**THE PROBLEM**
Beginning with the line that holds "YBa$_2$Na$_2$B$_3$N$_6$(311) slab &" in the data below, give again every line through the one that holds "(r2SCAN) & - & 2.63 \\", exactly as written.

Stored dataset items:

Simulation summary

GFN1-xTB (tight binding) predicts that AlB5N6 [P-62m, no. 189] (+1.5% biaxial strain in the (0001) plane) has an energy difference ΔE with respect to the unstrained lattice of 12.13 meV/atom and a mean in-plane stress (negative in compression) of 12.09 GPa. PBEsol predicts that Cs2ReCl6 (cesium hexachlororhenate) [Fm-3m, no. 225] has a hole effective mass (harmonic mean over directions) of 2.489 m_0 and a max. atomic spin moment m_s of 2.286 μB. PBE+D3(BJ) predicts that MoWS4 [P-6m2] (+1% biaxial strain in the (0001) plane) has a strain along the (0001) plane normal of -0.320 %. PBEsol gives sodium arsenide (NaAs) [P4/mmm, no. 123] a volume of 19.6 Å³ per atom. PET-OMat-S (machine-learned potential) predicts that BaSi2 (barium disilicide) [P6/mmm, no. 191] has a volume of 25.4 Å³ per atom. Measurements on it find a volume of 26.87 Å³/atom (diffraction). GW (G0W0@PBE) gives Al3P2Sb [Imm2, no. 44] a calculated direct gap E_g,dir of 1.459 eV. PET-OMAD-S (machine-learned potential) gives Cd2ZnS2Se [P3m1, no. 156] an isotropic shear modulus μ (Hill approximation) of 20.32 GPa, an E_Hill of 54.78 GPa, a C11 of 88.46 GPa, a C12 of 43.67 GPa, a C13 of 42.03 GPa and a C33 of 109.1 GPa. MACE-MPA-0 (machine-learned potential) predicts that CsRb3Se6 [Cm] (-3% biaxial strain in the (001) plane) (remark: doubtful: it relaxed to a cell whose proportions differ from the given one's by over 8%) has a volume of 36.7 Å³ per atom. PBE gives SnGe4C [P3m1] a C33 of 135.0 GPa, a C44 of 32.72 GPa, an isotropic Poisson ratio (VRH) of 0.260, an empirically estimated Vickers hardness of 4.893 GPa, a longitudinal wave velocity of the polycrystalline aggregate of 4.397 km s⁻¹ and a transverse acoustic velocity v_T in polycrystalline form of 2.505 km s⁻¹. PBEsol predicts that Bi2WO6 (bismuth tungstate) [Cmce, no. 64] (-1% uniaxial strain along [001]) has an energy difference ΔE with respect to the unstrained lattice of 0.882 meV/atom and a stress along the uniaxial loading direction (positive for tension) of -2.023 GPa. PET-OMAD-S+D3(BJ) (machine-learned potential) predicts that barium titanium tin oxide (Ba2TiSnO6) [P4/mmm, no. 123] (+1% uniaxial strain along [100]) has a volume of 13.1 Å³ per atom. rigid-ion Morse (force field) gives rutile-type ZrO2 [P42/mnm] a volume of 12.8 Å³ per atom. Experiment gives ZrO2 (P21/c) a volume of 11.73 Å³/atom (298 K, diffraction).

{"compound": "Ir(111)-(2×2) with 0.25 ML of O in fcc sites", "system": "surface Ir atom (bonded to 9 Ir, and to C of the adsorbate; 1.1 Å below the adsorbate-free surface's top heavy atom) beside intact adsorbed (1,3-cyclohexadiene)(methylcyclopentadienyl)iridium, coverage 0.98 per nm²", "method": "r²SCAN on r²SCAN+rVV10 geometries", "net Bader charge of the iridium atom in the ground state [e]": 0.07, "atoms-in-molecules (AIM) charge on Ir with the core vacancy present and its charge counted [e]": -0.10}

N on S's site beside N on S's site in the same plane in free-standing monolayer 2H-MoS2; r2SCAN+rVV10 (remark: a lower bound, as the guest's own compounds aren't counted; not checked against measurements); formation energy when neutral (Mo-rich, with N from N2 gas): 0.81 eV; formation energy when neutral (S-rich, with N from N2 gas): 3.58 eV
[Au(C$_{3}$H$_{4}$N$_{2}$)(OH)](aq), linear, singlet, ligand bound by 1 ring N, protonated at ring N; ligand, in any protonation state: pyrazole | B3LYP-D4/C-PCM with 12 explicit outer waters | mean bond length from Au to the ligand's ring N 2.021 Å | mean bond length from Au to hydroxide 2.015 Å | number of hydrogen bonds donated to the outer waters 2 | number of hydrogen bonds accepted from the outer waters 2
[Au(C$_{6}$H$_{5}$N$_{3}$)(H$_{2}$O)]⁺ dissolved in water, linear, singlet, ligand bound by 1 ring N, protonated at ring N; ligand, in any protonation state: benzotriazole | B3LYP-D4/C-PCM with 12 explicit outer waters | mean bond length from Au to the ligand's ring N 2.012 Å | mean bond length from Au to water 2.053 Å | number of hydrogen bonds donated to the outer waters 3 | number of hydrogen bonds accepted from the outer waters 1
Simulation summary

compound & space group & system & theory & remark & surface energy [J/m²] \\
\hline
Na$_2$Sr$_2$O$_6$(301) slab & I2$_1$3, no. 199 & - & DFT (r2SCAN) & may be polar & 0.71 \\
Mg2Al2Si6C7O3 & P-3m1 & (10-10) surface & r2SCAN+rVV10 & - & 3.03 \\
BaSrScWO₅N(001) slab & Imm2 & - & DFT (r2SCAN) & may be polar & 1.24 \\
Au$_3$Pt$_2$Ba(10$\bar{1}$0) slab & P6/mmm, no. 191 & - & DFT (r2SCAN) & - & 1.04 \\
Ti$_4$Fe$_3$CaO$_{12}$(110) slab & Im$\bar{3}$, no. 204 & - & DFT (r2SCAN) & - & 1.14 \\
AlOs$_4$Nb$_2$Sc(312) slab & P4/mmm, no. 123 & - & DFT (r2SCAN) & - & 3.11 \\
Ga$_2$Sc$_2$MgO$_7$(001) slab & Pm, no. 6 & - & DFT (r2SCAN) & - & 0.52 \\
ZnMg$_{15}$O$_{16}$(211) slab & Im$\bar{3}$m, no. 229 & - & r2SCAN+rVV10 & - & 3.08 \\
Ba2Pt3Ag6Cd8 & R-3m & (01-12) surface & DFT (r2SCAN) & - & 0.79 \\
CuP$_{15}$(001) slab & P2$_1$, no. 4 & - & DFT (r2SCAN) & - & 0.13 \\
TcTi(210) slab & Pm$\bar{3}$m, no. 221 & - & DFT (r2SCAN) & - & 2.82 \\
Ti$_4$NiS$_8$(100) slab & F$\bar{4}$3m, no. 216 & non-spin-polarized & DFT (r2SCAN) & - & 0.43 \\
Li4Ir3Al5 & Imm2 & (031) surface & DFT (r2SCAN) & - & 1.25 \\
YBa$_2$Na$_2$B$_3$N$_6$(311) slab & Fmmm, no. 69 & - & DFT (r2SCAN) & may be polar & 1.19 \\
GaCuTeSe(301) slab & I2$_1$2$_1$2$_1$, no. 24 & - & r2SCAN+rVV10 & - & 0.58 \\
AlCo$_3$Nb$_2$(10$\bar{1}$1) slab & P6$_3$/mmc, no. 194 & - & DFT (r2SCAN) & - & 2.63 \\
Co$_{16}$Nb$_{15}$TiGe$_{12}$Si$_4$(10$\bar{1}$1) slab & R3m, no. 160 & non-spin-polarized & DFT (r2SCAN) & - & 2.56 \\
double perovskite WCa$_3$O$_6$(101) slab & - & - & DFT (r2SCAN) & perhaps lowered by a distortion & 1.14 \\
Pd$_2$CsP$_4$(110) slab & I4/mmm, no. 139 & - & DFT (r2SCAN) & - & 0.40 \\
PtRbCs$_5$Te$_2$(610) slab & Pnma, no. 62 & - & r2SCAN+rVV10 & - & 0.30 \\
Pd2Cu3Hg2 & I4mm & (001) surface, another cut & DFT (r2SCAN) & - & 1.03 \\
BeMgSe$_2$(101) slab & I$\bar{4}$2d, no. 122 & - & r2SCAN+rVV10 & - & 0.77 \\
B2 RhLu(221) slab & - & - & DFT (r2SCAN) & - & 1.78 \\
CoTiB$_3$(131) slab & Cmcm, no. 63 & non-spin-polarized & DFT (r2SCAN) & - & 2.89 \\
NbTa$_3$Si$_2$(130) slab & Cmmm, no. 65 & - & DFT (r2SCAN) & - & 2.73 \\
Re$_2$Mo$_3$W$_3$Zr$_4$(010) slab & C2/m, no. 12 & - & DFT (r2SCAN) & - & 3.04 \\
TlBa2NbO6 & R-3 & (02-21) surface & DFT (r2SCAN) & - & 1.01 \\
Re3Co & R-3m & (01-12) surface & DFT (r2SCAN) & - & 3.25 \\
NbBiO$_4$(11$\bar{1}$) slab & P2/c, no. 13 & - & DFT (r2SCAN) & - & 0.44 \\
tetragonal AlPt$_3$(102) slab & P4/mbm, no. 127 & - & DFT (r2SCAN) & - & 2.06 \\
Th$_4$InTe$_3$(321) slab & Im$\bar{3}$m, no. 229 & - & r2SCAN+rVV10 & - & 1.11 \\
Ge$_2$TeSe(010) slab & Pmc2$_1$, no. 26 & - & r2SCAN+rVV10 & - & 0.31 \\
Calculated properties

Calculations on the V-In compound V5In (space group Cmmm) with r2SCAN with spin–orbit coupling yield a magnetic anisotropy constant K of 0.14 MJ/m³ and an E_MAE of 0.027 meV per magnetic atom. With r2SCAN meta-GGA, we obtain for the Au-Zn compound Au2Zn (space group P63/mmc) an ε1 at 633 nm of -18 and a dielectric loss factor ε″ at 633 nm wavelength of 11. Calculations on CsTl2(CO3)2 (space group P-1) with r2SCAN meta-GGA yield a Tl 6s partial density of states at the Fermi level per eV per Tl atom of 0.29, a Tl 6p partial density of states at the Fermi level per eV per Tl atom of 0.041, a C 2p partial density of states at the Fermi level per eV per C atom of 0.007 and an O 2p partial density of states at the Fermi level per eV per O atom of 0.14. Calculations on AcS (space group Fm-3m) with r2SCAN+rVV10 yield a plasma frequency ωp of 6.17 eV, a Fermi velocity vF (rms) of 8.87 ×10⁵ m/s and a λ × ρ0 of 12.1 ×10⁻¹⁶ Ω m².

**TASK RESULT**
YBa$_2$Na$_2$B$_3$N$_6$(311) slab & Fmmm, no. 69 & - & DFT (r2SCAN) & may be polar & 1.19 \\
GaCuTeSe(301) slab & I2$_1$2$_1$2$_1$, no. 24 & - & r2SCAN+rVV10 & - & 0.58 \\
AlCo$_3$Nb$_2$(10$\bar{1}$1) slab & P6$_3$/mmc, no. 194 & - & DFT (r2SCAN) & - & 2.63 \\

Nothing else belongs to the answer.